Within the records, find every line that includes the word "about" and copy it.

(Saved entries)
- - -

Calculated properties

low-density amorphous InGaZnO4 (5.53 g/cm³), O atom (neighbours Ga at 1.86 Å (which has 4 O), Zn at 1.88 Å (4 O), Zn at 1.98 Å (4 O)), non-defective cell, melt-quench realization 5 | HSE06 ΔSCF on r2SCAN geometries (remark: not checked against measurements; a learned potential made the glass) | ΔBE(O 1s) relative to the O mean in the defect-free film: -0.19 eV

First-principles data

CdZnS2 (P-4m2, tetragonal) / DFT-PBEsol / calculated E_gap: 1.37 eV
Mg5HgSTe5 (Cm, monoclinic) / DFT-PBEsol / mean bond length at the Te site for 4-fold coordination: 2.786 angstrom
In3Al2N5 (Cm, monoclinic) / DFT-PBEsol / direction-averaged hole mass m_h (harmonic mean): 0.876 mₑ
CuI (copper(I) iodide) (P4/nmm, tetragonal), two-dimensional (2D) nanosheet, 3 layers / r²SCAN+D3(BJ) / E_vac − E_CBM: 2.55 eV; vs measured: CuI (F-43m): electron affinity 3 eV
GaNb4Se8 (F-43m), (001) surface, 10.4 Å film / PET-OMat-S (machine-learned potential) / surface energy: 0.27 J/m^2
InAl2GaAs3Sb (0 1 0) (Cm, monoclinic), 10.4 Å film / DFT-r2SCAN / surface energy: 0.66 J/m^2
Hf5Te4 (0 0 1) (I4/m, tetragonal), 3.8 Å film / DFT-PBE / surface energy: 1.06 J/m^2
Pb2SSe (Pmn21), (100) surface, 8.6 Å film / DFT-HSE06 / calculated smallest direct gap: 1.684 eV; vs measured: bulk PbS0.5Se0.5 (alloy, Fm-3m): band gap 0.33 eV (300 K)
TaSnSe2S2 (Pm) / optB88-vdW (remark: doubtful: it includes the strain energy of another functional's geometry) / E_f: -0.68 eV/atom
CdTeMoO6 (P-421m) / rev-vdW-DF2 / calculated smallest direct gap: 3.160 eV; vs measured: band gap 3.59 eV (tetragonal)
Ta2VMn3Sn2 (Amm2, orthorhombic) / DFT-PBEsol / net magnetic moment μ: 0.59 μB/atom
IrCu (11-20) (P-6m2, hexagonal), 5.3 Å film / WC (remark: doubtful: it includes the strain energy of another functional's geometry) / surface energy: 2.72 J/m^2
zinc-blende GaP (F-43m), (110) surface, 11.7 Å film / DFT-PBEsol / E_vac − E_CBM: 4.31 eV; vs measured: electron affinity 3.45 eV (single crystal, (110) face, cleaved surface, approximate preliminary value, photoemission)
TaNbAsP (Imm2), (010) surface, 6.8 Å film / DFT-PBE / surface energy: 2.39 J/m^2
LiInS2, (11-20) film, about 8 Å thick (on the ordered crystal's own axes), with O for the outermost S / HSE06@PBE / E_vac − E_CBM: 3.08 eV
AgSe, (110) film, about 10 Å thick / DFT-PBEsol / D(E) averaged from about 0.2 eV below to about 0.2 eV above E_F: 0.907 states/eV per atom
Ge5SSe2Te2 (Cm), (010) surface, 6.0 Å film / DFT (LDA) (remark: doubtful: it includes the strain energy of another functional's geometry) / surface energy: 0.60 J/m^2
alpha-quartz germanium dioxide / DFT-PBE / mean atomic volume: 14.4 Å³ per atom; vs measured: volume 13.54 Å³/atom (298 K, diffraction)
MgZn3O4 (Amm2) / SCAN / direction-averaged hole mass m_h (harmonic mean): 0.720 mₑ
C (carbon) (R-3m, rhombohedral) / DFT (LDA) / mean atomic volume: 8.9 Å³ per atom; vs measured: C (Fd-3m): volume 5.67 Å³/atom (293 K, diffraction)
ZrS2 (zirconium disulfide), As on the S site in a sheet, under +1% of biaxial strain in its plane, 12.5% As / DFT-HSE06 / calculated energy separation between the highest filled and lowest empty states: 0.000 eV
AlTaO4 (aluminum tantalate) (C2/m, monoclinic), (1 1 0) facet, 3.6 Å film / DFT (LDA) (remark: doubtful: it includes the strain energy of another functional's geometry) / surface energy: 1.03 J/m^2
HfZr2TiO8 (Fmm2), N substituting for O (4-fold site), 1 in 16 / DFT-PBE / net spin magnetization integrated over the cell: 1 μ_B / largest local magnetic moment (spin contribution): 0.549 μ_B
Pb2HfTiO6 (R3m, rhombohedral) / mBJ / direction-averaged hole mass m_h (harmonic mean): 0.764 mₑ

- - -

__Expected answer__:
LiInS2, (11-20) film, about 8 Å thick (on the ordered crystal's own axes), with O for the outermost S / HSE06@PBE / E_vac − E_CBM: 3.08 eV
AgSe, (110) film, about 10 Å thick / DFT-PBEsol / D(E) averaged from about 0.2 eV below to about 0.2 eV above E_F: 0.907 states/eV per atom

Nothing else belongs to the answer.